The all purpose Fender Stratocaster.  God bless Leo Fender.

  • What is the best piece of advice regarding the music business that you actually followed so far, and what is the advice you didn’t follow, but now know for sure that you should have?

Play it like you feel it, never give up, block out the noise and write your own material. The worst decision ever was A&M Records insisting The Reds use The William Morris agency to book our live dates.  Because it meant firing Ian Copeland, a person we really loved, who was our original booking agent.  I felt it was a bad moral and business mistake, but the record label pushed for it because they had their own agenda.

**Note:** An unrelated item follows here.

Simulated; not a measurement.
{"formula": "KCeCoS3", "space_group": "Cmcm", "property": "magnetic ground state among collinear orders", "method": {"name": "r²SCAN", "program": "dft", "known_error": "On compounds of Ce, Yb and the actinides in our tests, it told rightly whether a magnet has a net moment or is an antiferromagnet in 29 of 41, and gave moments to 30 of 43 that have no magnetic order. Its competing phases and elements may have used any of our builds. Put on one zero, their energies agreed within 0.13 meV per atom in nine of ten, but about one magnetic run in fifty ended in another state."}, "notes": ["The moments are spins alone, and a site's is that within a sphere whose radius is about 0.4 of its atom's shortest bond.", "A label such as S1 counts that element's sites, in the structure's order.", "r²SCAN leaves the 4f electron of trivalent Ce at the Fermi level, which can make an insulator a metal. A partly filled 4f shell has several states in r²SCAN, and a calculation can end in one that is up to 0.1 eV per atom above the lowest.", "Plain r²SCAN's moments in the antiferromagnetic metals that we tested were about right where the measured ones are large, but 1 to 2 μB too high where those are about 2 μB or less. Plain r²SCAN also gives moments, small or large, to many metals that have no magnetic order.", "Without a U, r²SCAN can turn an insulating sulfide or selenide with moments into a metal, as r²SCAN did GaV₄S₈ in our tests, though most such metals had no gap in HSE06 either.", "The moment on Ce is the spin alone, without the orbital moment, which opposes the spin and is usually larger."], "caution": "Some of these results are doubtful; see the notes after them.", "structure": {"cell": {"a": 4.04, "b": 13.997, "c": 10.697}, "sites": [["K", "4c", 0, 0.2589, 0.25], ["Ce", "4a", 0, 0, 0], ["Co", "4c", 0, 0.5331, 0.25], ["S", "4c", 0, 0.9388, 0.25], ["S", "8f", 0, 0.3751, 0.575]], "relaxed_in": "r²SCAN", "starting_structure": "a calculated one from the Alexandria database"}, "values": {"magnetic_order": "antiferromagnetic", "kind_of_order_is_decided_in_this_method": false, "net_moment_μB_per_formula_unit": 0.0, "site_moments_μB": {"Ce": [0.68, -0.68], "Co": [2.21, -2.21], "S1": [0.09, -0.09], "S2": [0.08, -0.08]}, "list_of_orders": [{"order": "the ground state's order (spins opposed in none of the Co–Co pairs at 4.04 Å, none at 5.43 Å, all at 7.28 Å, none of the Ce–Ce pairs at 5.35 Å and all of the Ce–Co pairs at 3.38 Å)", "energy_meV_per_magnetic_atom": -0.4}, {"order": "Ce opposed to Co (spins opposed in none of the Co–Co pairs at 4.04 Å, none at 5.43 Å, none at 7.28 Å, none of the Ce–Ce pairs at 5.35 Å and all of the Ce–Co pairs at 3.38 Å)", "energy_meV_per_magnetic_atom": 0}, {"order": "spins opposed in none of the Co–Co pairs at 4.04 Å, none at 5.43 Å, none at 7.28 Å, all of the Ce–Ce pairs at 5.35 Å and half of the Ce–Co pairs at 3.38 Å", "energy_meV_per_magnetic_atom": 15.2}, {"order": "spins opposed in all of the Co–Co pairs at 4.04 Å, none at 5.43 Å, half at 7.28 Å, all of the Ce–Ce pairs at 5.35 Å and half of the Ce–Co pairs at 3.38 Å", "energy_meV_per_magnetic_atom": 22}]}, "ground_state": {"method": "r²SCAN", "program": "dft", "energy_above_hull_meV_per_atom": 32}, "notes_on_the_results": {"notes": ["By their coarse meshes of k-points, the list's energies can be several meV off.", "The magnetic order is undecided, since the lowest states are too close to rank with confidence. One of them has a net moment of 2.0 μB per formula unit, and the values are for another. Co spins are parallel out to 6.77 Å, and opposed in all of the Co–Co pairs at 7.28 Å and in none at 8.08 Å. Ce spins are parallel out to 6.70 Å, and opposed in all of the Ce–Ce pairs at 7.28 Å and in none at 8.08 Å. The spins form alternating (012) layers, 2.5 Å apart.", "This is the lowest state found from 12 collinear starts. The list's distances and energies, per Ce or Co atom, are from rougher runs with fewer k-points, on the structure relaxed from parallel spins. With the full k-points, and relaxed only where that promised a gain, this state lies 0.4 meV per Ce or Co atom below the state that parallel spins led to. Relaxing this order promised next to no gain, so its structure is the one to which the parallel start relaxed. Some spins of a parallel start turned over by themselves, so there is no relaxed parallel state to compare with. The list leaves out further states, from +30 up."]}}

  • How would you personally describe your music, in the length of a Tweet, to someone who has never heard your music before?

I don’t tweet, but I am on Facebook (facebook.com/TheRedsMusic).

  • Do you consider Internet and all the social media websites, as fundamental to your career, and indie music in general, or do you think it has only produced a mass of mediocre “copy-and-paste” artists, who flood the web, making it difficult for real talent to emerge?

Yes, they’re good tools to reach a larger audience, especially to connect with fans.  Real talent will emerge in the long run, though there’s always “short  timers.”

  • What is the one thing you have never ever been willing, or prepared to do, in your quest to sustain a successful musical career?

Sell out the music for the bucks, or for anybody.